Think of Brickwalls as a test. A preliminary round before the actual fighting. You force them past your wall before they get to actually do battle with you.
This is it exactly. Or more wordily, a brick wall is a "you must be this tall to ride this attraction" sign. I see you have a little Yoshi badge (Opfer), so take Yoshi's ledge-camped up-B. You get some invincibility frames for grabbing the ledge and you just pelt them with projectiles that do pretty decent damage. If you enter a match against someone who has no clue how to deal with this tactic, you could repeatedly use it -- possibly even to the point of winning by relying almost exclusively on ledge-camped eggs. The tactic of "edge-camped eggs forever" is a brick wall: if your opponent cannot get surpass it, they cannot "actually" fight you. They weren't good enough to ride the "have a normal battle" attraction.
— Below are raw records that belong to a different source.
A fitted model's guesses for materials that may not exist (not first-principles results).

With ML-DFT (r2SCAN), we obtain for monoclinic Ga3Mg3Zn (space group C2/m) a CIE L* of 85.6. With ML-DFT (r2SCAN), we obtain for tetragonal Ir4MgRhTi2 (space group I-4) an absorptive part ε2 of the complex permittivity for 633 nm light of 33.1.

Estimates, from a fitted model

# ML-estimated fundamental gap [electron volts]; ML-estimated Young's modulus [GPa]; ML-estimated formation enthalpy [eV/atom]
Ca2Ba2P2O: 1.44, 81, -1.82
CsLaSe2: 3.20, 48.0, -2.03
Y2Ga0.3036In0.0264SbS5: 1.77, 69, -1.57
TiGe2O4 (space group P42/mbc): 1.79, 82, -2.14
CaTiS3 (space group Pnma): 0.83, 88, -1.81
BiCu2KO3: 1.98, 48.6, -1.12
Cd2AgIn0.9Ga0.1Se4: 1.21, 41.1, -0.58
SnAg2CdSe4: 1.05, 36.2, -0.38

Estimates, from a fitted model

Columns: ML-estimated high-frequency dielectric constant; ML-estimated formation enthalpy [eV/atom]; ML-estimated band gap [eV]; ML-estimated melting point [K]
Ca0.8Mn0.2F2 | 2.11 -3.97 7.98 1400
BaBiGaO4 | 3.91 -2.19 3.29 1400
AsO6RbW (Fd-3m) | 3.46 -1.99 3.54 1300
As4Cd5K2 | 11.3 -0.37 0.48 1100
As2Cd2Mg | 13.7 -0.38 0.64 1200
In0.9Sb0.1I (Pm-3m) | 8.0 -0.51 1.62 630
EuLaO5Re | 5.9 -2.99 1.06 2000
CF3Zn | 2.28 -2.00 6.04 790
F4Nb | 2.71 -3.06 2.85 790
Nd0.06La0.94Fe4P12 | 21.3 -0.59 0.20 1600
OSr2Te | 4.68 -2.50 3.19 1900
NbP2O8 | 3.04 -2.56 4.30 1100
CuS2Zn | 7.7 -0.62 1.50 1300
Hf0.9Y0.1O1.9 | 4.39 -3.87 5.79 2500
Cl2HgMn2O2 | 4.06 -1.51 2.78 1100
NbO8W2 | 4.11 -2.38 3.17 1600
Pb2.8Fe0.2O4 | 6.1 -1.12 1.99 1000
Br7Ca2Y | 3.12 -2.28 5.51 960
La2O7OsPd2 | 6.6 -2.17 0.70 1800
Gd2O6PtSr | 4.88 -2.79 2.51 2200
Br7EuKSn2 | 4.34 -1.47 2.60 660
Hf0.95Y0.05O1.9 | 4.42 -3.90 5.91 2700
Sr0.75Zn2.25N2 | 6.6 -0.40 1.50 1500
Pb0.87Sn0.13Te | 34.4 -0.36 0.18 1100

Some would call this "spamming", or "being cheap", and by their definitions, they are probably correct. And you may choose to avoid spamming or being cheap: maybe you are playing for fun, or playing to learn, or playing to please the crowd, or playing for some other reason. But if you are playing to
win, if winning is your primary and only goal, and you can win via a brick wall, then **** son, you construct that brick wall and you win with it.
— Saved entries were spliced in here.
Neural-network predictions (not first-principles results):

We ran ML-r²SCAN on Al12Mn3Si (space group Cmc21) and found that its E_f is -0.1 eV atom⁻¹.
When the YAlO3/PbTi0.75Ge0.25O3 heterojunction grown on CaZr0.75Ti0.25O3(001) is calculated with an ML model of a dielectric-dependent hybrid with spin–orbit coupling (remark: this method failed a lab check), the CBM of PbTi0.75Ge0.25O3 relative to YAlO3 is -3.1 eV.
When a pair of Ta_Se and Se_Ta antisite defects in Se3Ta2 (space group P21/m) (charge: 0) is calculated with ML-r²SCAN, the E_f (close antisite pair) is 6.3 eV.
When Cr4SnTe8 (space group R-3m) is calculated with ML-r²SCAN, the plasma frequency is 2.1 eV.
When the β-Al1.5In0.5O3/β-AlIn0.25Ga0.75O3 heterojunction grown on β-Ga2O3(001) is calculated with an ML model of a dielectric-dependent hybrid with spin–orbit coupling (remark: this method failed a lab check), the CBM of β-AlIn0.25Ga0.75O3 relative to β-Al1.5In0.5O3 is -0.3 eV.
When Ca2Cl6Zn (space group P21/c) is calculated with ML-r²SCAN+rVV10, the hole effective mass m_p* is 6 m_e.
When Ge2Pd2Pt(301) surface (space group I4/mmm) is calculated with ML-GGA-PBEsol, the electron work function is 4.9 eV.
We ran ML-r²SCAN on a-Si31.2Ta3.9O50.6N14.3 (remark: a learned potential made the glass) and found that its static relative permittivity ε_r is 5.8.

But maybe your opponent is good enough to answer Yoshi's ledge-camped eggs. At this point you can pull out another brick wall (if you have one), like the pivot-grab vs any ground approach and the u-smash vs any air approach. And if your opponent cannot beat this new brick wall, then (again) you've basically won the match.
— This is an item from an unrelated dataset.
Approximate values from a learned model (not first-principles results).

We ran ML-HSE on Ge on As's site in GaAlAs2 (I-42d) (remark: further charges may be stable) and found that its (0/−) charge transition level above the VBM is 0.3 eV.
When a La dopant on a Na site in NaSb (P21/c, No. 14) is calculated with ML-r2SCAN+rVV10 with HSE06 band edges (remark: further charges may be stable), the (0/−) charge transition level above the VBM is 1.2 eV.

If your opponent can answer or beat all your brick walls, then you have to "actually" fight them. You can certainly still use pivot-grabs, u-smashes, and eggs from the ledge, and you likely will do all these things even multiple times in a row, but you (probably) will not try to restrict the match to one of those brick walls again. Thus the answer to your question "So how do brickwalls work against players that already know how to deal with them?" is "they don't". If your opponent can prevent you from turning the Brawl match into a "try to get around my ledge-camped eggs!" minigame, then you must fight them on more even footing.